I have an answer of sorts below.

I do have some questions in the meantime though.

What is the purpose of an ERP that has no history?

In particular how do you do the P(lan) part without reference to the past?

>
> Instead of doing DELETE FROM table WHERE date_created < '2015-01-01' I
> was thinking of doing something like this:
>
> SELECT foo_drop_all_constraints();
> SELECT * FROM table INTO table_copy WHERE date_created >= '2015-01-01';
> DROP TABLE table;
> ALTER TABLE table_copy RENAME TO table;
> SELECT foo_restore_all_constraints();
>
> Of course, this is simple if I have only one table, but when there is
> over 400 tables that are 'linked' with foreign keys, things get a bit
> complicated.
>
> Suppose I have a table_detail that has column table_id which is FK
> pointing to table(id), I would need to do  something like this:
>
> SELECT foo_drop_all_constraints();
> SELECT * FROM table INTO table_copy WHERE date_created >= '2015-01-01';
> SELECT table_detail.* INTO table_detail_copy FROM table_detail JOIN
> table_copy ON table_detail.table_id = table_copy.id
> DROP TABLE table;
> DROP TABLE table_copy
> ALTER TABLE table_copy RENAME TO table;
> ALTER TABLE table_detail_copy TO table_detail;
> SELECT foo_restore_all_constraints();
>
> Now, what am I asking is - is there a tool which would help me find all
> the _detail tables? I know I could query pg_constraints and similar
> views but before I go onto hacking into those I'm wondering if there is
> something that could aid me in doing so.

My guess is for this case it will be less resource intensive to just do 
the DELETE(s), in smaller batches then a year, then to replicate the 
referential integrity in your own code.

If this is going to be a regular(yearly) thing I would look at partitioning:

http://www.postgresql.org/docs/9.4/static/ddl-partitioning.html


>
> Of course, if this is not the best approach I'd appreciate different
> views/opinions.
>
>     Mario
>
>


-- 
Adrian Klaver
adrian.klaver@aklaver.com



Re: Getting the list of foreign keys (for deleting data from the database)

From
Mario Splivalo
Date:
On 08/02/2015 05:25 PM, Adrian Klaver wrote:
> On 08/02/2015 08:04 AM, Mario Splivalo wrote:
>> I have a large, in-house built, ERP system that I need to clean up from
>> old/stale data.
>>
>> As all the tables are FK-related I could do 'DELETE FROM' from the
>> top-most table (invoices, or stock documents, or whatever) to remove all
>> data from all the related tables, but that is, of course, extremely slow
>> (The datadir is around 20GB in size, and I need to remove 4/5 of the
>> data from the database - fiscal years 2014, 2013, 2012 and 2011 - only
>> 2015 should remain).
> 
> I have an answer of sorts below.
> 
> I do have some questions in the meantime though.
> 
> What is the purpose of an ERP that has no history?
> 
> In particular how do you do the P(lan) part without reference to the past?
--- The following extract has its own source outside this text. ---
0.0698], ["Se", 0.8273, 0.3303, 0.0083], ["Se", 0.8285, 0.3289, 0.1317], ["Mo", 0.3272, 0.996, 0.0701], ["Se", 0.9936, 0.6629, 0.0093], ["Se", 0.9956, 0.6633, 0.1319], ["Mo", 0.1622, 0.1637, 0.0701], ["Se", 0.8287, 0.8295, 0.0089], ["Se", 0.8302, 0.8323, 0.1325], ["Mo", 0.3283, 0.4968, 0.0704], ["Se", 0.9964, 0.1633, 0.0078], ["Se", 0.9958, 0.1642, 0.1314], ["Mo", 0.4957, 0.8295, 0.0706], ["Se", 0.1625, 0.4964, 0.0078], ["Se", 0.1594, 0.4948, 0.131], ["Mo", 0.495, 0.3316, 0.0706], ["Se", 0.1619, 0.9966, 0.0083], ["Se", 0.1623, 0.9976, 0.1321], ["Mo", 0.6629, 0.665, 0.0715], ["Se", 0.3292, 0.3311, 0.0089], ["Se", 0.3278, 0.3302, 0.1321], ["Mo", 0.8303, 0.9971, 0.07], ["Se", 0.4965, 0.6636, 0.0092], ["Se", 0.4945, 0.6635, 0.1325], ["Mo", 0.662, 0.1632, 0.07], ["Se", 0.3294, 0.8298, 0.0086], ["Se", 0.3263, 0.8278, 0.1312], ["Mo", 0.8276, 0.4963, 0.0708], ["Se", 0.494, 0.1635, 0.009], ["Se", 0.4948, 0.1637, 0.1311], ["Mo", 0.9956, 0.8313, 0.0706], ["Se", 0.6618, 0.4991, 0.0098], ["Se", 0.6621, 0.4971, 0.1329], ["Mo", 0.9949, 0.3293, 0.0694], ["Se", 0.6619, 0.9963, 0.0085], ["Se", 0.6639, 0.9974, 0.1313], ["O", 0.6565, 0.1024, 0.6609], ["O", 0.2628, 0.7942, 0.7171], ["Mg", 0.4387, 0.517, 0.6666], ["O", 0.7499, 0.5858, 0.7424], ["O", 0.7046, 0.1635, 0.3035], ["Mg", 0.2997, 0.3992, 0.5497], ["O", 0.3528, 0.2985, 0.892], ["Mg", 0.7643, 0.5027, 0.2883], ["O", 0.1006, 0.4087, 0.3167], ["O", 0.9735, 0.401, 0.5312], ["O", 0.5419, 0.4041, 0.6592], ["O", 0.2821, 0.0587, 0.5646], ["Si", 0.4308, 0.1744, 0.5489], ["Mg", 0.0177, 0.1341, 0.6754], ["Mg", 0.1316, 0.3834, 0.6305], ["Mg", 0.545, 0.1734, 0.3223], ["Mg", 0.2952, 0.8461, 0.3512], ["O", 0.3141, 0.3933, 0.4776], ["Mg", 0.2938, 0.9074, 0.6573], ["O", 0.2191, 0.0189, 0.8002], ["Si", 0.4914, 0.3227, 0.8659], ["Mg", 0.93, 0.243, 0.411], ["O", 0.4505, 0.7098, 0.479], ["O", 0.122, 0.324, 0.4039], ["O", 0.4005, 0.6494, 0.8786], ["Si", 0.4833, 0.8544, 0.456], ["Mg", 0.6447, 0.0046, 0.2638], ["O", 0.0945, 0.8043, 0.6336], ["O", 0.5779, 0.7134, 0.6879], ["Mg", 0.9519, 0.5652, 0.3667], ["O", 0.5913, 0.6318, 0.3336], ["O", 0.7856, 0.9588, 0.2643], ["Mg", 0.1181, 0.5684, 0.277], ["O", 0.4541, 0.1556, 0.4898], ["Si", 0.0985, 0.3877, 0.8198], ["Mg", 0.8878, 0.3138, 0.3188], ["Mg", 0.1769, 0.2264, 0.4481], ["O", 0.6031, 0.3622, 0.3232], ["O", 0.8981, 0.876, 0.4588], ["O", 0.8617, 0.9597, 0.7936], ["O", 0.8187, 0.502, 0.6061], ["O", 0.1477, 0.9058, 0.4681], ["O", 0.3037, 0.3455, 0.337], ["O", 0.6893, 0.3102, 0.719], ["O", 0.8489, 0.0904, 0.3671], ["Mg", 0.178, 0.5903, 0.7158], ["Mg", 0.9486, 0.6786, 0.7462], ["O", 0.1676, 0.7761, 0.9], ["O", 0.009, 0.8684, 0.5476], ["Mg", 0.22, 0.3515, 0.7456], ["Mg", 0.5714, 0.4674, 0.5881], ["O", 0.6835, 0.6066, 0.5358], ["Mg", 0.241, 0.1446, 0.3452], ["O", 0.0812, 0.0278, 0.6416], ["O", 0.0523, 0.1513, 0.7469], ["Si", 0.3644, 0.8619, 0.7633], ["O", 0.9159, 0.6191, 0.4532], ["O", 0.0934, 0.4932, 0.8556], ["O", 0.3535, 0.8598, 0.595], ["O", 0.2467, 0.3942, 0.8177], ["Mg", 0.0296, 0.6016, 0.6306], ["O", 0.9266, 0.4948, 0.2956], ["O", 0.564, 0.1938, 0.5788], ["Mg", 0.9234, 0.7642, 0.41], ["O", 0.5795, 0.437, 0.4253], ["Mg", 0.1289, 0.7343, 0.4471], ["Mg", 0.4313, 0.315, 0.4657], ["Si", 0.0011, 0.8669, 0.6546], ["Mg", 0.5471, 0.9729, 0.5734], ["Mg", 0.8605, 0.6859, 0.5713], ["Si", 0.1137, 0.5466, 0.5275], ["O", 0.287, 0.6219, 0.2418], ["Si", 0.507, 0.7101, 0.7403], ["O", 0.8332, 0.0204, 0.6481], ["Mg", 0.1404, 0.8425, 0.8378], ["Mg", 0.0373, 0.966, 0.7736], ["Mg", 0.6521, 0.0394, 0.3651], ["Mg", 0.3569, 0.6869, 0.5994], ["O", 0.8768, 0.3795, 0.3931], ["Mg", 0.9103, 0.9976, 0.3212], ["O", 0.489, 0.9864, 0.2295], ["O", 0.8151, 0.1575, 0.7553], ["O", 0.0865, 0.6589, 0.5522], ["Mg", 0.3487, 0.2352, 0.6795], ["O", 0.0806, 0.4178, 0.759], ["Mg", 0.13, 0.094,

I don't need that data in the 'current' database - it makes backups and
archiving harder. The customers can still access 'old' databases if they
need to check data that exists there.

>>
>> Now, what am I asking is - is there a tool which would help me find all
>> the _detail tables? I know I could query pg_constraints and similar
>> views but before I go onto hacking into those I'm wondering if there is
>> something that could aid me in doing so.
> 
> My guess is for this case it will be less resource intensive to just do
> the DELETE(s), in smaller batches then a year, then to replicate the
> referential integrity in your own code.

Yup, that would work. Actually, I am using that approach on some other
databases, I have a cronjob that runs every hour that deletes all data
older than 8765 hours from the database, thus keeping only the
year-worth of data.

Unfortunately, I inherited this and I need to 'purge' old data from the
database.
Mario
-- 
Mario Splivalo
mario@splivalo.hr

"I can do it quick, I can do it cheap, I can do it well. Pick any two."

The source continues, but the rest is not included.